Artifact 7dcad03ac9d0019b3f5b4371a446893a72b1993216735db4e5cc7e996d4f4046:

  • File graphspell/str_transform.py — part of check-in [874cb415e9] at 2018-10-05 20:22:57 on branch trunk — [graphspell] str_transform: function getNgrams() (user: olr size: 7295)

"""
Operations on strings:
- calculate distance between two strings
- transform strings with transformation codes
"""

#### Ngrams

def getNgrams (sWord, n=2):
    "return a list of Ngrams strings"
    return [ sWord[i:i+n]  for i in range(len(sWord)-n+1) ]



#### DISTANCE CALCULATIONS

def longestCommonSubstring (s1, s2):
    "longest common substring"
    # http://en.wikipedia.org/wiki/Longest_common_substring_problem
    # http://en.wikibooks.org/wiki/Algorithm_implementation/Strings/Longest_common_substring
    lMatrix = [ [0]*(1+len(s2)) for i in range(1+len(s1)) ]
    nLongest, nLongestX = 0, 0
    for x in range(1, 1+len(s1)):
        for y in range(1, 1+len(s2)):
            if s1[x-1] == s2[y-1]:
                lMatrix[x][y] = lMatrix[x-1][y-1] + 1
                if lMatrix[x][y] > nLongest:
                    nLongest = lMatrix[x][y]
                    nLongestX = x
            else:
                lMatrix[x][y] = 0
    return s1[nLongestX-nLongest : nLongestX]

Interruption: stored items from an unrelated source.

Calculated properties

Task: estimate the PBEsol0 result for Al4AsSb3 (R3m, rhombohedral).
Answer: calculated bandgap 1.64 eV

Task: estimate the DFT-PBEsol result for Zn6Se5Te (P-3m1, trigonal).
Answer: formation energy per atom -0.37 eV/atom

Task: estimate the DFT-r2SCAN result for TaRu2Ni3Al4 (P4mm).
Answer: cell volume per atom 13.0 A^3/atom

Q: What does rVV10 give for EuOI (P4/nmm)?
A: The cell volume per atom is 25.1 A^3/atom.
In experiments on it, the volume is 24.41 Å³/atom (diffraction).

Task: estimate the DFT-r2SCAN result for Mg3Pb4S3Se4 (R3m, rhombohedral).
Answer: cell volume per atom 24.2 A^3/atom

Task: estimate the DFT-HSE06 result for La4Zn4Mg3In (Pm, monoclinic).
Answer: formation energy per atom -0.32 eV/atom

Q: What does WC give for LiMgPdSn (P4222) (remark: doubtful: it includes the strain energy of another functional's geometry)?
A: The formation energy per atom is -0.54 eV/atom.

Task: estimate the PET-MAD-S 1.6 (machine-learned potential) result for Ga2Al4Sb5As (Cm, monoclinic).
Answer: formation energy per atom -0.28 eV/atom

Task: estimate the DFT-PBEsol result for BaP2HfO6 (R-3, rhombohedral).
Answer: calculated min. direct gap 2.668 eV

Task: estimate the DFT-r2SCAN result for Ga7N2P5 (I-4m2) (+1.5% uniaxial strain along [001]).
Answer: strain averaged over the two transverse directions -0.448 %

Q: What does DFT-r2SCAN give for Cu2GaVS4 (I-4, tetragonal)?
A: The CBM effective mass is 1.75 mₑ.

Q: What does PET-MAD-S 1.6 (machine-learned potential) give for CsRbCd2Bi2 (P4mm, tetragonal)?
A: The formation energy per atom is -0.45 eV/atom.

Q: What does PET-OMat-S (machine-learned potential) give for Ti5Ru3 (Im-3m)?
A: The cell volume per atom is 15.0 A^3/atom.

Q: What does DFT (LDA) give for C3H5AuFN (P21/m, monoclinic) (remark: doubtful: it includes the strain energy of another functional's geometry)?
A: The formation energy per atom is -0.22 eV/atom.

Task: estimate the DFT-r2SCAN result for Ba2Sr4N3H3 (C2/m) (+0.5% biaxial strain in the (010) plane).
Answer: strain energy 0.250 meV/atom and mean in-plane normal stress in the tension-positive convention 0.386 GPa

Q: What does HSE12 give for Si3Ge5O16 (P1, triclinic)?
A: The calculated bandgap is 6.48 eV.

Q: What does PET-MAD-S 1.6 (machine-learned potential) give for V8Cd (I4/mmm, tetragonal)?
A: The formation energy per atom is 0.08 eV/atom.

Q: What does SevenNet-l3i5 (machine-learned potential) give for MgCdZn4Se6 (P3m1)?
A: The bulk modulus is 50 GPa.

Task: estimate the LDA+SOC result for NbMoCo6 (P4/mmm, tetragonal).
Answer: net spin moment 0.38 μB/atom

Q: What does DFT-HSE06 give for AcCd2BiO6 (R3, rhombohedral)?
A: The cell volume per atom is 15.2 A^3/atom.

Task: estimate the DFT-r2SCAN result for PdPt2SbTe (P21/m, monoclinic).
Answer: cell volume per atom 20.4 A^3/atom

Q: What does HSE12 give for LiZrCoPb (P4222, tetragonal)?
A: The net spin moment is 0.39 μB/atom.

Task: estimate the rev-vdW-DF2 result for MoPt2Te6 (C2/m, monoclinic).
Answer: cell volume per atom 25.8 A^3/atom

Task: estimate the DFT (LDA) result for KInMo2O8 (P-3m1, trigonal) (remark: doubtful).
Answer: CBM effective mass 2.76 mₑ

Q: What does DFT-HSE06 give for ZrNbRu2Co2 (Imm2) (on the lattice of TiNbRu2Co2)?
A: The density of states within about 0.2 eV of the Fermi energy is 0.800 states/eV per atom.

Q: What does AM05 give for BaSr2Ca3 (P4/mmm, tetragonal)?
A: The density of states within about 0.2 eV of the Fermi energy is 1.512 states/eV per atom.

Q: What does DFT-r2SCAN give for Ga2NSb (P3m1, trigonal) (at 5 GPa)?
A: The cell volume per atom is 17.6 A^3/atom.

Q: What does DFT-HSE06 give for Ca2SiTe4 (P21/m, monoclinic)?
A: The average first-shell bond length around the Te site is 2.497 Å.

Task: estimate the DFT-PBEsol result for InMn2Rh3 (P4/mmm, tetragonal) (+1.6% uniaxial strain along [001]).
Answer: density of states within about 0.2 eV of the Fermi energy 0.635 states/eV per atom, spin polarization near EF 75.79 %, maximum atom-resolved spin moment 3.420 μB, MAE (positive for easy axis) 0.110 meV/atom, magnetocrystalline anisotropy energy per unit volume (positive values favor an easy axis) 1.228 MJ/m³ and orbital moment m_orb of the most strongly magnetic element 0.028 μB

Task: estimate the rVV10 result for Xe (P63/mmc).
Answer: cell volume per atom 54.4 A^3/atom

Task: estimate the DFT-PBEsol result for CoNiAl (I4mm, tetragonal).
Answer: density of states within about 0.2 eV of the Fermi energy 1.427 states/eV per atom, mean magnitude of the group velocity on the Fermi surface 1.794 10⁵ m/s, spin polarization near EF -55.71 %, Hill-averaged shear modulus GH 65.07 GPa, Hill Young's modulus EH 174.8 GPa and C11 225.7 GPa

Q: What does SevenNet-0 (machine-learned potential) give for Cd5Zn2Se7 (R3m, rhombohedral) (+0.5% biaxial strain in the (0001) plane)?
A: The cell volume per atom is 28.3 A^3/atom.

def distanceDamerauLevenshtein (s1, s2):
    "distance of Damerau-Levenshtein between <s1> and <s2>"
    # https://fr.wikipedia.org/wiki/Distance_de_Damerau-Levenshtein
    d = {}
    nLen1 = len(s1)
    nLen2 = len(s2)
    for i in range(-1, nLen1+1):
        d[i, -1] = i + 1
    for j in range(-1, nLen2+1):
        d[-1, j] = j + 1
    for i in range(nLen1):
        for j in range(nLen2):
            nCost = 0  if s1[i] == s2[j]  else 1
            d[i, j] = min(
                d[i-1, j]   + 1,        # Deletion
                d[i,   j-1] + 1,        # Insertion
                d[i-1, j-1] + nCost,    # Substitution
            )
            if i and j and s1[i] == s2[j-1] and s1[i-1] == s2[j]:
                d[i, j] = min(d[i, j], d[i-2, j-2] + nCost)     # Transposition
    return d[nLen1-1, nLen2-1]


def distanceSift4 (s1, s2, nMaxOffset=5):
    "implementation of general Sift4."
    # https://siderite.blogspot.com/2014/11/super-fast-and-accurate-string-distance.html
    if not s1:
        return len(s2)
    if not s2:
        return len(s1)
    nLen1, nLen2 = len(s1), len(s2)
    i1, i2 = 0, 0   # Cursors for each string
    nLargestCS = 0  # Largest common substring
    nLocalCS = 0    # Local common substring
    nTrans = 0      # Number of transpositions ('ab' vs 'ba')
    lOffset = []    # Offset pair array, for computing the transpositions

    while i1 < nLen1 and i2 < nLen2:
        if s1[i1] == s2[i2]:
            nLocalCS += 1
            # Check if current match is a transposition
            bTrans = False
            i = 0
            while i < len(lOffset):
                t = lOffset[i]
                if i1 <= t[0] or i2 <= t[1]:
                    bTrans = abs(i2-i1) >= abs(t[1] - t[0])
                    if bTrans:
                        nTrans += 1
                    elif not t[2]:
                        t[2] = True
                        nTrans += 1
                    break
                elif i1 > t[1] and i2 > t[0]:
                    del lOffset[i]
                else:
                    i += 1
            lOffset.append([i1, i2, bTrans])
        else:
            nLargestCS += nLocalCS
            nLocalCS = 0
            if i1 != i2:
                i1 = i2 = min(i1, i2)
            for i in range(nMaxOffset):
                if i1 + i >= nLen1 and i2 + i >= nLen2:
                    break
                elif i1 + i < nLen1 and s1[i1+i] == s2[i2]:
                    i1 += i - 1
                    i2 -= 1
                    break
                elif i2 + i < nLen2 and s1[i1] == s2[i2+i]:
                    i2 += i - 1
                    i1 -= 1
                    break
        i1 += 1
        i2 += 1
        if i1 >= nLen1 or i2 >= nLen2:
            nLargestCS += nLocalCS
            nLocalCS = 0
            i1 = i2 = min(i1, i2)
    nLargestCS += nLocalCS
    return round(max(nLen1, nLen2) - nLargestCS + nTrans)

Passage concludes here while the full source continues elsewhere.